TASK REQUIREMENTS.
Your result should be the lines holding the word "positive", copied from the entries below.

SUPPLIED RECORDS.
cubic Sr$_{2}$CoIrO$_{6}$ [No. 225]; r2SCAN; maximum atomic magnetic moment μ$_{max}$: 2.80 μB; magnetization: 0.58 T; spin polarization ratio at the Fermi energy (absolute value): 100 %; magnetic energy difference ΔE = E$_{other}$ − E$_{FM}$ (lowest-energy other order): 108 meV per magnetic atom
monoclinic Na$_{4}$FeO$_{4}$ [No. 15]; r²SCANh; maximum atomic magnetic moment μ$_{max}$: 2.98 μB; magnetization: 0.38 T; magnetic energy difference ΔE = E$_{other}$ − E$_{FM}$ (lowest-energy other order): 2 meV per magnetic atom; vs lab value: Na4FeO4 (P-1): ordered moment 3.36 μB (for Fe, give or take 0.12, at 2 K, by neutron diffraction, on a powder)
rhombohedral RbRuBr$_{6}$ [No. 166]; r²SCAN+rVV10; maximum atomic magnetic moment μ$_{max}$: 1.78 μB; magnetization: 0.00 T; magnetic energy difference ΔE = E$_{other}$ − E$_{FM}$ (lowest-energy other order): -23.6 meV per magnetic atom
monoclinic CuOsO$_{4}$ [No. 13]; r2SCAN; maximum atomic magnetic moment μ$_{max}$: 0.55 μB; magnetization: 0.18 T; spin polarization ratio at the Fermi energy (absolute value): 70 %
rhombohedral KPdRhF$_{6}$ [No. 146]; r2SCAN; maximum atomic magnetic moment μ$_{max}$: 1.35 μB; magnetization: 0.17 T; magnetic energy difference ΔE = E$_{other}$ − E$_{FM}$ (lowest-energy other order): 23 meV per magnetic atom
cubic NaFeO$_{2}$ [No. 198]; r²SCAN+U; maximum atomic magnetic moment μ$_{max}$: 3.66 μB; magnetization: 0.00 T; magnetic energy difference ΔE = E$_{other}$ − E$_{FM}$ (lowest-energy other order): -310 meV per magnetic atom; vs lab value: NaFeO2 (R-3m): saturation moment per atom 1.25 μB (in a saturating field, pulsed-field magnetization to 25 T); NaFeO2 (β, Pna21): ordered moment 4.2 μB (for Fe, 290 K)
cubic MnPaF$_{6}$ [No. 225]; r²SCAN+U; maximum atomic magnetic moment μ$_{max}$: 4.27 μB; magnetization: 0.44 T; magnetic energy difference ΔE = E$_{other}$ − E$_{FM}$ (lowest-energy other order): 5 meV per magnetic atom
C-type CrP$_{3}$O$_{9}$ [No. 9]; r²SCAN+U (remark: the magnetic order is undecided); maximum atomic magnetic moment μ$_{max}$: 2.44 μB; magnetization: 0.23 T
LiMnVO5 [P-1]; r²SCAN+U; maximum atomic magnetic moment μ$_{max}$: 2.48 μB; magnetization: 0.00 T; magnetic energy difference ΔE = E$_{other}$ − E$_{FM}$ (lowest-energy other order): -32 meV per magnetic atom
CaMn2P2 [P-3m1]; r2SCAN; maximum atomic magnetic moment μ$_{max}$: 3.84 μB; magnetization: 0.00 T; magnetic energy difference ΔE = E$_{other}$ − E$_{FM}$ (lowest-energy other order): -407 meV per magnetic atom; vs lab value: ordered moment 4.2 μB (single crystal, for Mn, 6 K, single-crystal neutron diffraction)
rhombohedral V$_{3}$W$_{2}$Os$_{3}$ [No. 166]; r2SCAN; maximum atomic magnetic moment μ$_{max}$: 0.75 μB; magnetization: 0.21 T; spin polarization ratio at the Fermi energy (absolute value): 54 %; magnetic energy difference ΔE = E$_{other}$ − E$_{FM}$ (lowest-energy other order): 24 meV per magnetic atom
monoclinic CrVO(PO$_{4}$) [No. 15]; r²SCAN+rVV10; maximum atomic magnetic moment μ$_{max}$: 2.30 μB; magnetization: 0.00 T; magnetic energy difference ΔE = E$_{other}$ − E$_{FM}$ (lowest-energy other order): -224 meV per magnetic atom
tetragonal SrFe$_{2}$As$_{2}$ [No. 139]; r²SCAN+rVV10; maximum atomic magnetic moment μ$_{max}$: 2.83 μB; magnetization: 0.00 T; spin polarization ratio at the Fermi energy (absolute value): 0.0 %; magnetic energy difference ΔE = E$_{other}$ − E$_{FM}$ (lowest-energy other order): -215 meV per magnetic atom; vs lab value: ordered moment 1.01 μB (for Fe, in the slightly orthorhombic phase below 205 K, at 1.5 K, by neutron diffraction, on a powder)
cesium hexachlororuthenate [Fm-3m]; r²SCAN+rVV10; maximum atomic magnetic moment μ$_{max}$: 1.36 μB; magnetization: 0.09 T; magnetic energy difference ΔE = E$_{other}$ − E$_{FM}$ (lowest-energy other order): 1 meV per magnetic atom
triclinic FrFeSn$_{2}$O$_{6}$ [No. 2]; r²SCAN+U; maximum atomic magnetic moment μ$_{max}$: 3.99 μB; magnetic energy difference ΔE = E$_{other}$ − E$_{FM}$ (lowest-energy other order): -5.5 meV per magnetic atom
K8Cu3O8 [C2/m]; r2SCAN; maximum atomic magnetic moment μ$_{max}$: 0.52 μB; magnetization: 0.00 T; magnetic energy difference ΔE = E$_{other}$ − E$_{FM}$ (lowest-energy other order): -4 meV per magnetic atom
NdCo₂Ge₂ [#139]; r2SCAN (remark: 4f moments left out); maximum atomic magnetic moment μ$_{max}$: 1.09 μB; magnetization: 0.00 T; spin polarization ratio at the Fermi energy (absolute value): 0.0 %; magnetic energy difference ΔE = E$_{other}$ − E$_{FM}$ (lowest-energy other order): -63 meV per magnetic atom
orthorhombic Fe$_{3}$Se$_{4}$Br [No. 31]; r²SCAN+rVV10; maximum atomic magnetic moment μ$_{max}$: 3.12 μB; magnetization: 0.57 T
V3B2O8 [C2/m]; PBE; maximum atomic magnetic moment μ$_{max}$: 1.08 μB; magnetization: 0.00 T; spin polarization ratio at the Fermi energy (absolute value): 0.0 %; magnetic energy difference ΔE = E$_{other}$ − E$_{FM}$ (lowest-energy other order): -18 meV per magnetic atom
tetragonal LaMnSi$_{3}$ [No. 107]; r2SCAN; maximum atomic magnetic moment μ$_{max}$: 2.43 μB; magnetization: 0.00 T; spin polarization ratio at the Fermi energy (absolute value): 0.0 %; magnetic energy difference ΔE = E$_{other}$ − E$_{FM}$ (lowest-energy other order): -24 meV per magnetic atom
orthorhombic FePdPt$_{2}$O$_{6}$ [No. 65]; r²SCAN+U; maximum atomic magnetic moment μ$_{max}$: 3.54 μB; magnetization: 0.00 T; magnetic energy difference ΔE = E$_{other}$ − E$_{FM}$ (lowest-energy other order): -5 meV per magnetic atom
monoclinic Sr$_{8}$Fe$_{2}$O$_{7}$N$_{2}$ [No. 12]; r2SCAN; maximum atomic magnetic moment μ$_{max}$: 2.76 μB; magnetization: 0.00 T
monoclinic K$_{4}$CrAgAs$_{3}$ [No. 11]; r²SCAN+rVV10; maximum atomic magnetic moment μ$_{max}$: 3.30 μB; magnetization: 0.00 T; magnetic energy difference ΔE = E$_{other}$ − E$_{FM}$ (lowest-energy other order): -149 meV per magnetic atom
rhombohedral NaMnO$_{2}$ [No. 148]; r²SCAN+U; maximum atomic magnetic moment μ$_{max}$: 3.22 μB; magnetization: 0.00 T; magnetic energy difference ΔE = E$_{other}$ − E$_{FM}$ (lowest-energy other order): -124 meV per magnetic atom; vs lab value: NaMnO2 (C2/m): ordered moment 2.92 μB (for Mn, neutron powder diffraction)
==
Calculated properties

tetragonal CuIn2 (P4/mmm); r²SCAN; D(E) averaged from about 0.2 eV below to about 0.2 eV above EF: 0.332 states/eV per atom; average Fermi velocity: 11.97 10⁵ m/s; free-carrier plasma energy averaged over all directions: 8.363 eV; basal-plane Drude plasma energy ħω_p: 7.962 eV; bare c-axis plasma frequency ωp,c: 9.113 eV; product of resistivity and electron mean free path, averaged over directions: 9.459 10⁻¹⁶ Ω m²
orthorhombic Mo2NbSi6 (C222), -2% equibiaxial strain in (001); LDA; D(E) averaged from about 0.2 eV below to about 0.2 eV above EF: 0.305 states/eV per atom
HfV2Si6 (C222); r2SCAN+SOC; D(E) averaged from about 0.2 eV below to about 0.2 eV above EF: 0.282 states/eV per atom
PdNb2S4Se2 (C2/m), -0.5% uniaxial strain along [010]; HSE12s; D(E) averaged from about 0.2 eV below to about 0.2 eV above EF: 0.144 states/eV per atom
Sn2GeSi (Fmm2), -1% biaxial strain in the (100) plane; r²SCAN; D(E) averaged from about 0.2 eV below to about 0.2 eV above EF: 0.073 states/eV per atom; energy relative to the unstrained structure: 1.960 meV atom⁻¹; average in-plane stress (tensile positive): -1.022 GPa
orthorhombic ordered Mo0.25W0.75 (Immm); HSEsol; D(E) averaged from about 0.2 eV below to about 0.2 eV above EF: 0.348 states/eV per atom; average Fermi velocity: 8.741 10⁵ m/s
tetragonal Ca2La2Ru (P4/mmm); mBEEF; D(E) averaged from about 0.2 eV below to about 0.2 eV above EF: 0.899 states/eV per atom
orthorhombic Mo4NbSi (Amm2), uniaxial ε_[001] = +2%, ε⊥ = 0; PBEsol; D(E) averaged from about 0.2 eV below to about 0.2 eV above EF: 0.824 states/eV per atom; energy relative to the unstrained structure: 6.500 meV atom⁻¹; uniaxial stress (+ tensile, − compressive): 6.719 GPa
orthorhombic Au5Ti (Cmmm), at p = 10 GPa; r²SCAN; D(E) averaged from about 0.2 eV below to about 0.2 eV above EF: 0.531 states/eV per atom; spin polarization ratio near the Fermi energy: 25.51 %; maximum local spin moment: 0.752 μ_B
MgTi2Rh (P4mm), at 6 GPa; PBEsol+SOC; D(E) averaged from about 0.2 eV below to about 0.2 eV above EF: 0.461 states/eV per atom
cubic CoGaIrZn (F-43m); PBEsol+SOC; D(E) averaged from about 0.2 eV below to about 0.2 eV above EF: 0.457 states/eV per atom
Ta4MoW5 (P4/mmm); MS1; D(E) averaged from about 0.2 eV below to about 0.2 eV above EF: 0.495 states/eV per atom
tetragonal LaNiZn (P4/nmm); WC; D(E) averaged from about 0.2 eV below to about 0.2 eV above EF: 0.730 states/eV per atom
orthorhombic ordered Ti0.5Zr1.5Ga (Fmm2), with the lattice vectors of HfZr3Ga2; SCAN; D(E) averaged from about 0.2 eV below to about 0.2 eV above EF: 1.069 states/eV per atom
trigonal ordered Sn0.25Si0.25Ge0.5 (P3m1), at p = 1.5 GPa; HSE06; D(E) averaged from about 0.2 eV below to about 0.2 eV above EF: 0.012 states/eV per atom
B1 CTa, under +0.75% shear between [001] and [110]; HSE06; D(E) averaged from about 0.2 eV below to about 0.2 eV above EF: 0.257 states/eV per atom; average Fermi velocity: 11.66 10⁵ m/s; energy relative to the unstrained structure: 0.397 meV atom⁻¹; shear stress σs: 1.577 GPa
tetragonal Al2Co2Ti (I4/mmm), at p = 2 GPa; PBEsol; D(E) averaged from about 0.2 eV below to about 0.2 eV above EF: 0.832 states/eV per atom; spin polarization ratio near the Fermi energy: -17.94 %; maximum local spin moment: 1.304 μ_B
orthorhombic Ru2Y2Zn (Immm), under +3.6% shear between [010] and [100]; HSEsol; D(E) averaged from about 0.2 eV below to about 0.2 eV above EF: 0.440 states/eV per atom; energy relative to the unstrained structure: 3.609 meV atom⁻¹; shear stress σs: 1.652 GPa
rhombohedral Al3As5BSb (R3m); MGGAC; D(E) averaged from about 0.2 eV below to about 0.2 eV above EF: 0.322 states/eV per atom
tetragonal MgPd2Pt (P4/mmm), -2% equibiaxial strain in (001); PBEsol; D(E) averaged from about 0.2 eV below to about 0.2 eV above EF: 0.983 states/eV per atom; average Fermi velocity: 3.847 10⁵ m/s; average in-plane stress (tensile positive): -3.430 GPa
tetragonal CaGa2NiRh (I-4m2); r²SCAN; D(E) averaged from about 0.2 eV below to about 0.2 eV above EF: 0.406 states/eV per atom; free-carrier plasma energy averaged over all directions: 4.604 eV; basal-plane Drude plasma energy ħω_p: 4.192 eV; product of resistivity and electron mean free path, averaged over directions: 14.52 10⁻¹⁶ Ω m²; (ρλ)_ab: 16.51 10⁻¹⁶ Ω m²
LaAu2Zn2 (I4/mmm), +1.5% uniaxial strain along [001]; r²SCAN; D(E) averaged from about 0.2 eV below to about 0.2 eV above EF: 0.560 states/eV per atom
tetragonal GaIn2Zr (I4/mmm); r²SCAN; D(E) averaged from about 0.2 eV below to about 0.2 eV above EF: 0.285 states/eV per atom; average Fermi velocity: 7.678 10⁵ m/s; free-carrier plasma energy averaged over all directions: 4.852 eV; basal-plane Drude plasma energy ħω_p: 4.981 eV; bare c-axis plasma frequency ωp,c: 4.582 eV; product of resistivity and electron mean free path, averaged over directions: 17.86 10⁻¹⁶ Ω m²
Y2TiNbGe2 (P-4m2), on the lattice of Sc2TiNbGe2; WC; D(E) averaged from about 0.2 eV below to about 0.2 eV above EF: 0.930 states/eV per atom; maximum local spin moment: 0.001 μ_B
...
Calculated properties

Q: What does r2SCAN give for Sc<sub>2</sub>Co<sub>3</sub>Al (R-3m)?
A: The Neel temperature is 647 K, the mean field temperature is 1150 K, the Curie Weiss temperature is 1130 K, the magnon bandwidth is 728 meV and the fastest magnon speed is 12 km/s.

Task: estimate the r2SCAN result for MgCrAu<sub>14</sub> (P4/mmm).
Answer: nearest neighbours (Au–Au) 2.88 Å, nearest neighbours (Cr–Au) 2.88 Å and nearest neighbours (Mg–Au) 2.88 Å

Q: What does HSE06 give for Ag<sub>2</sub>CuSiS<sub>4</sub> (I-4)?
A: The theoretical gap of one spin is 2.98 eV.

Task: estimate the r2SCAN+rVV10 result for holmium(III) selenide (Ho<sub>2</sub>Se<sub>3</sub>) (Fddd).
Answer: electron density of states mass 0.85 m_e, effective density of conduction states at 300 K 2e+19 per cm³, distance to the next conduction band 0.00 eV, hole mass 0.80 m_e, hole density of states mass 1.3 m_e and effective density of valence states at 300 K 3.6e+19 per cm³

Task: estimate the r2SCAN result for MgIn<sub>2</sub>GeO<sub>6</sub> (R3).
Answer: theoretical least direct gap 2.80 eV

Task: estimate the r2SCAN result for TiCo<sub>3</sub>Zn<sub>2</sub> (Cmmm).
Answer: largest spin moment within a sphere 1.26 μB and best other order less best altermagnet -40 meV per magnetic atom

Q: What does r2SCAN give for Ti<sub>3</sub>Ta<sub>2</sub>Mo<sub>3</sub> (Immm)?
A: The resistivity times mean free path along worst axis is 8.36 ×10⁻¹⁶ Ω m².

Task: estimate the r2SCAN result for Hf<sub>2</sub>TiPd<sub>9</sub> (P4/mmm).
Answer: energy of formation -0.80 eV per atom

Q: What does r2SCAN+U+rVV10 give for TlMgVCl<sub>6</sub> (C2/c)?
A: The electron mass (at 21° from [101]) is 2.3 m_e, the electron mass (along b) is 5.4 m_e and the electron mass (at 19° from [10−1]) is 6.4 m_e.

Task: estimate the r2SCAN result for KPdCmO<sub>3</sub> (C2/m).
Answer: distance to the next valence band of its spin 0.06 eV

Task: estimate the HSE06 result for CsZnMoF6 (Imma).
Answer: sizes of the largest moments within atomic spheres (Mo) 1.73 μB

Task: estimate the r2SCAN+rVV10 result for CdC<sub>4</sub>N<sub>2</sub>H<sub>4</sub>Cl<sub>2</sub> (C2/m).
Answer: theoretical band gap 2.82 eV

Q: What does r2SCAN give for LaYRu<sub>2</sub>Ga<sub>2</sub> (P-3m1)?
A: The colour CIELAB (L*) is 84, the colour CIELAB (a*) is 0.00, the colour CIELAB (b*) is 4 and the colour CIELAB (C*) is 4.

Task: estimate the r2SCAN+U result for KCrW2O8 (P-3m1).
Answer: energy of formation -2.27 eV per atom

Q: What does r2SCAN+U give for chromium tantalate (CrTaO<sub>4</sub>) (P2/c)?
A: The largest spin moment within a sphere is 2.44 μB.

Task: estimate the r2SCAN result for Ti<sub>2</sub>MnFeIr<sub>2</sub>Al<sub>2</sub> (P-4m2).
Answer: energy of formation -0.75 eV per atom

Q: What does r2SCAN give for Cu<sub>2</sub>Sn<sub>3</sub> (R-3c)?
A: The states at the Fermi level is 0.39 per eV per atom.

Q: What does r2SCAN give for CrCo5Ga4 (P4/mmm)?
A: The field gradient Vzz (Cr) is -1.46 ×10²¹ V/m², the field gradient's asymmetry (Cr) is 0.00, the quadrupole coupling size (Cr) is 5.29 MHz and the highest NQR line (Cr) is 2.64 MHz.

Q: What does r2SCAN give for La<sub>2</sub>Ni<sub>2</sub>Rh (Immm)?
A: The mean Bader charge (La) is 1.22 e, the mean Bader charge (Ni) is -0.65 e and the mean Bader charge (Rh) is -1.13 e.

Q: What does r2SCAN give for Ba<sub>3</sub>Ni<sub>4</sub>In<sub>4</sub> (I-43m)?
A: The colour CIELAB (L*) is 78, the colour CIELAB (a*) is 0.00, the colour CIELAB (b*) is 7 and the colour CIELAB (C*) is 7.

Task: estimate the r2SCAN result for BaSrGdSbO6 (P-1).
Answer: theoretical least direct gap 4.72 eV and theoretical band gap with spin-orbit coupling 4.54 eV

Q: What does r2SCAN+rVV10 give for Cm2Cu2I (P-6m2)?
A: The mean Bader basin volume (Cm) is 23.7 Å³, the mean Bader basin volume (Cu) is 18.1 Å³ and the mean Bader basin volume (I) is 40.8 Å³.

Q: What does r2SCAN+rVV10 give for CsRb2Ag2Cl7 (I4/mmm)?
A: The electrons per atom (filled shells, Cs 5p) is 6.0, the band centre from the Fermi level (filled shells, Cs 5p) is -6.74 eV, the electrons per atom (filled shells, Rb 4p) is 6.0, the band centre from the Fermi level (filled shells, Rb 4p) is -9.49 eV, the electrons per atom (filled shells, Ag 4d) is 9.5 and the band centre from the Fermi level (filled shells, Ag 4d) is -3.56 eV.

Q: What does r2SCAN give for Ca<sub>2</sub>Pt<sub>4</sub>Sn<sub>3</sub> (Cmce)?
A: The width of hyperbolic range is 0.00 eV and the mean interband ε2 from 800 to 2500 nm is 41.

RESPONSE AREA.
Sn2GeSi (Fmm2), -1% biaxial strain in the (100) plane; r²SCAN; D(E) averaged from about 0.2 eV below to about 0.2 eV above EF: 0.073 states/eV per atom; energy relative to the unstrained structure: 1.960 meV atom⁻¹; average in-plane stress (tensile positive): -1.022 GPa
tetragonal MgPd2Pt (P4/mmm), -2% equibiaxial strain in (001); PBEsol; D(E) averaged from about 0.2 eV below to about 0.2 eV above EF: 0.983 states/eV per atom; average Fermi velocity: 3.847 10⁵ m/s; average in-plane stress (tensile positive): -3.430 GPa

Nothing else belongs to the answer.